Here is the layout structure:

              any
               |
         value_or_null
               |
             value

Note that value_or_null is above value. This is because anything that can be done with a maybe-null type can be done with a non-null one, but non-null types have an extra capability (they can be the argument to or_null); this is thus the usual case where a subtype has an extra capability over the supertype.

The layout value_or_null is concrete: we can compile a function that manipulates value_or_nulls.

Along with the kind-system changes above, the following type will be in the initial environment:

type ('a : value) or_null : value_or_null

The with-kinds feature allows 'a or_null to mode-cross the same way that 'a does – this permits, e.g. int or_null to still be subject to optimizations around immediates.

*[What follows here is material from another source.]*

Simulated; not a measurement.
{"material": "In on AlGaN₂(000-1)", "family": "contacts to nitride semiconductors", "design": {"semiconductor": "AlGaN2", "face": "(000-1)", "contact": "In"}, "name": "In on AlGaN₂(000-1)", "semiconductor": "AlGaN2", "semiconductor_face": "(000-1)", "contact": "In", "contact_structure": "body-centred tetragonal", "contact_space_group": "I4/mmm", "spin": "none, so any magnetic order is left out", "terminating_element": null, "segregated_element": null, "method": "Periodic cells of alternating semiconductor and contact, each with two interfaces and its own orientation of the contact, which takes the strain. The learned potential PET-MAD chose each cell's endings and arrangement. Our DFT code then relaxed all but the semiconductor's middle in r²SCAN (PAW, 480 eV). A barrier joins r²SCAN's Fermi level to the bulk's HSE06 band edges through the electrostatic potential in that middle, with spin–orbit coupling in the valence edge. It is the named face's, and the interface energy is the mean of that face's and the opposite one's. The interface energy is against the bulk semiconductor and the strained contact, whose strain energy is the learned potential's, at the chemical potentials given, which are in the middle of any range that is left free, and against the pure element for any added atoms. That with no reservoir has each cell at the potentials that favour it least, of those that the two crystals allow with the difference between the two mixed elements held as given. A relaxation has settled once its forces are under 0.12 eV/Å and the next step promises under 0.03 eV, or once they are under 0.35 eV/Å and two steps have gained under 0.03 eV.", "check_against_measurements": {"summary": "This method failed its comparison with measurements on such contacts. Against published electron barriers of 13 contacts on GaN and AlN, it was 1.16 eV off (root mean square), though studies of n-type and p-type layers differ by more than that among themselves. Within one study, the difference between two contacts was 1.00 eV off, which is worse than the 0.42 eV of predicting none. AlGaN₂, BN, most compounds and interface energies are unchecked. That comparison came before the search was made to favour stoichiometric faces, and a rerun of most of its cases was still worse than predicting none. The calculated gaps of GaN and AlN are 3.15 and 5.61 eV, against a measured 3.43 (Liu et al., MRS Proceedings) and 6.02 (Physical Review B 82, 075208, 2010). So these values are this method's, and aren't known to be a real contact's.", "properties": {}}, "notes": ["across this face the ordered alloy is a stack of pure planes, and each face is tried with only three of its four endings, so which parent compound's layer the contact meets, and a surplus of up to a plane, needn't be a preference", "on this polar face the barrier is rough, as the potential's slope in the semiconductor's middle is followed in a straight line to the face", "every interface is clean and at 0 K; the search lets the outer 3 to 4 Å of each crystal mix, which for a reactive metal can take up most or all of the contact, as that may be only 11 Å thick", "the search is short and can miss the lowest arrangement, and the barriers have no image lowering or band bending", "the k-mesh is shifted to leave out the zone's centre, so states at a band's very edge aren't sampled; a negative barrier means that the Fermi level lies in the band, and its size is rough", "VASP supplied the band edges' small steps from the k-mesh to the true extrema, and the spin–orbit shift", "the two mixed elements' chemical potentials differ as the energies of formation of AlN and GaN do, or as nearly as the contact allows", "in choosing the cells, any more or less N than a stoichiometric face has was priced at whichever end of the semiconductor's range of chemical potentials favours it least", "AlGaN₂ is an ordered crystal, which stands for the alloy with equal parts", "the search could add or remove outer atoms, so the element that meets the contact needn't be the one that usually ends this face"], "caution": "Some of these results are doubtful; see the notes after them.", "electron_barrier_eV": 2.54, "hole_barrier_eV": 1.65, "hse06_band_gap_eV": 4.18, "interface_energy_J_per_m2": 1.46, "interface_energy_with_no_reservoir_J_per_m2": 1.5, "values_are": "means over the cells", "cells_without_a_result": 0, "barrier_standard_error_eV": 0.14, "barrier_standard_error_is": "from the 0.27 eV by which such a contact's cells usually scatter", "chemical_potentials_against_the_elements_eV": {"Al": -2.6, "Ga": -0.65, "N": -0.65, "In": 0.0}, "cells": [{"contact_face": "(101)", "contact_strains_percent": [5.5, -4.0], "area_angstrom2": 68.5, "formula": "Al32Ga32In44N66", "electron_barrier_eV": 2.47, "hole_barrier_eV": 1.72, "interface_energy_J_per_m2": 1.16, "rough_electron_barrier_at_the_opposite_face_eV": 1.55, "k_mesh": [4, 4, 1], "largest_force_eV_per_angstrom": 0.096, "relaxation_settled": true, "thickest_mixed_layer_angstrom": 0.0, "contact_atoms": 44, "contact_atoms_over_3.6_angstrom_from_the_semiconductors": 29, "structure_from_the_learned_potential": {"lattice_angstrom": [[-3.145, 5.448, 0.0], [-7.864, -8.172, 0.0], [3.293, 1.379, 37.45]], "species": ["In", "In", "In", "In", "In", "In", "In", "In", "In", "In", "In", "In", "In", "In", "N", "N", "Ga", "Ga", "N", "N", "N", "N", "N", "N", "N", "N", "Ga", "Ga", "Ga", "Ga", "Ga", "Ga", "Al", "Al", "Al", "Al", "Al", "Al", "Al", "Al", "N", "N", "N", "N", "N", "N", "N", "N", "Ga", "Ga", "Ga", "Ga", "Ga", "Ga", "Ga", "Ga", "N", "N", "N", "N", "N", "N", "N", "N", "Al", "Al", "Al", "Al", "Al", "Al", "Al", "Al", "N", "N", "N", "N", "N", "N", "N", "N", "Ga", "Ga", "Ga", "Ga", "Ga", "Ga", "Ga", "Ga", "N", "N", "N", "N", "N", "N", "N", "N", "Al", "Al", "Al", "Al", "Al", "Al", "Al", "Al", "N", "N", "N", "N", "N", "N", "N", "N", "Ga", "Ga", "Ga", "Ga", "Ga", "Ga", "Ga", "Ga", "N", "N", "N", "N", "N", "N", "N", "N", "Al", "Al", "Al", "Al", "Al", "Al", "Al", "Al", "N", "N", "N", "N", "N", "N", "N", "N", "In", "In", "In", "In", "In", "In", "In", "In", "In", "In", "In", "In", "In", "In", "In", "In", "In", "In", "In", "In", "In", "In", "In", "In", "In", "In", "In", "In", "In", "In"], "cartesian_positions_angstrom": [[-3.629, -1.485, -13.619], [-6.397, 0.536, -13.33], [-8.368, -8.224, -13.493], [-6.161, -3.182, -13.332], [-8.911, -1.193, -13.254], [-3.734, 1.998, -13.229], [-8.786, -4.858, -13.302], [-7.776, -0.172, -10.526], [-5.278, 1.678, -10.534], [-2.454, -0.328, -11.153], [-10.285, -5.203, -10.535], [-10.305, -2.053, -10.54], [-5.324, -1.918, -10.624], [-7.354, -4.106, -10.607], [-3.245, -1.937, -9.955], [-1.404, 1.076, -9.927], [-3.15, -1.814, -8.021], [-1.561, 0.913, -8.01], [-6.296, -5.451, -7.262], [-6.274, -0.006, -7.263], [-7.864, -2.714, -7.27], [-3.138, 0.001, -7.335], [-0.012, -0.001, -7.278], [-4.731, 2.741, -7.291], [-4.712, -2.74, -7.306], [-1.558, 2.717, -7.273], [-4.711, 0.916, -7.955], [-6.297, -1.817, -7.899], [-9.434, -1.82, -7.911], [-4.713, -4.567, -7.915], [-3.14, 3.63, -7.895], [-7.86, -4.536, -7.911], [-7.864, -2.723, -5.357], [-6.28, 0.0, -5.36], [-4.723, 2.728, -5.381], [-6.29,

The or_null type has constructors This and Null (usable for both construction and pattern-matching), subject to the usual type-based disambiguation.

Defaults

In the diagram above, the value_or_null layout includes types that do contain null, whereas the value layout is the one that includes all of today’s types, and is the default for abstract types and type variables. Why?

Whatever default we choose for abstract types will also determine the default for type variables due to backwards compatibility. Choosing non-null would mean that all pre-existing OCaml types are valid parameters for 'a or_null, whereas choosing maybe-null allows or_null to be a type argument.

Most types in OCaml programs lack arguments, and those that do are typically container types like 'a list, which we can modify preemptively. Thus, we default abstract types to non-null to reduce the annotation burden on programmers.

Arrays

The float array optimization demands that all types in OCaml are separable: either all elements of that type are float values, or none of them are. But float or_null is not separable: as possible values, it has all floating-point numbers, plus the null pointer. Therefore, float or_null arrays must be forbidden.

This can be done by either declaring float to be with-null or by requiring array elements to be non-null. Since non-null is the default, the former would break legacy code, so we choose the latter. We introduce the any_non_null layout for array elements.

Examples

A safe, non-allocating hd

(* in list.ml *)
let hd' = function
  | [] -> Null
  | x :: _ -> This x
;;

(* in list.mli *)
val hd' : 'a t -> 'a or_null
(* ['a] has layout [value] by default*)

(* somewhere else *)
let f xs default = match List.hd' xs with
  | Null -> default
  | This x -> x
;;
(* we'll infer [f : 'a list -> 'a -> 'a] *)

Note that 'a list can be modified to hold or_null values, and the specialized hd' function will still work.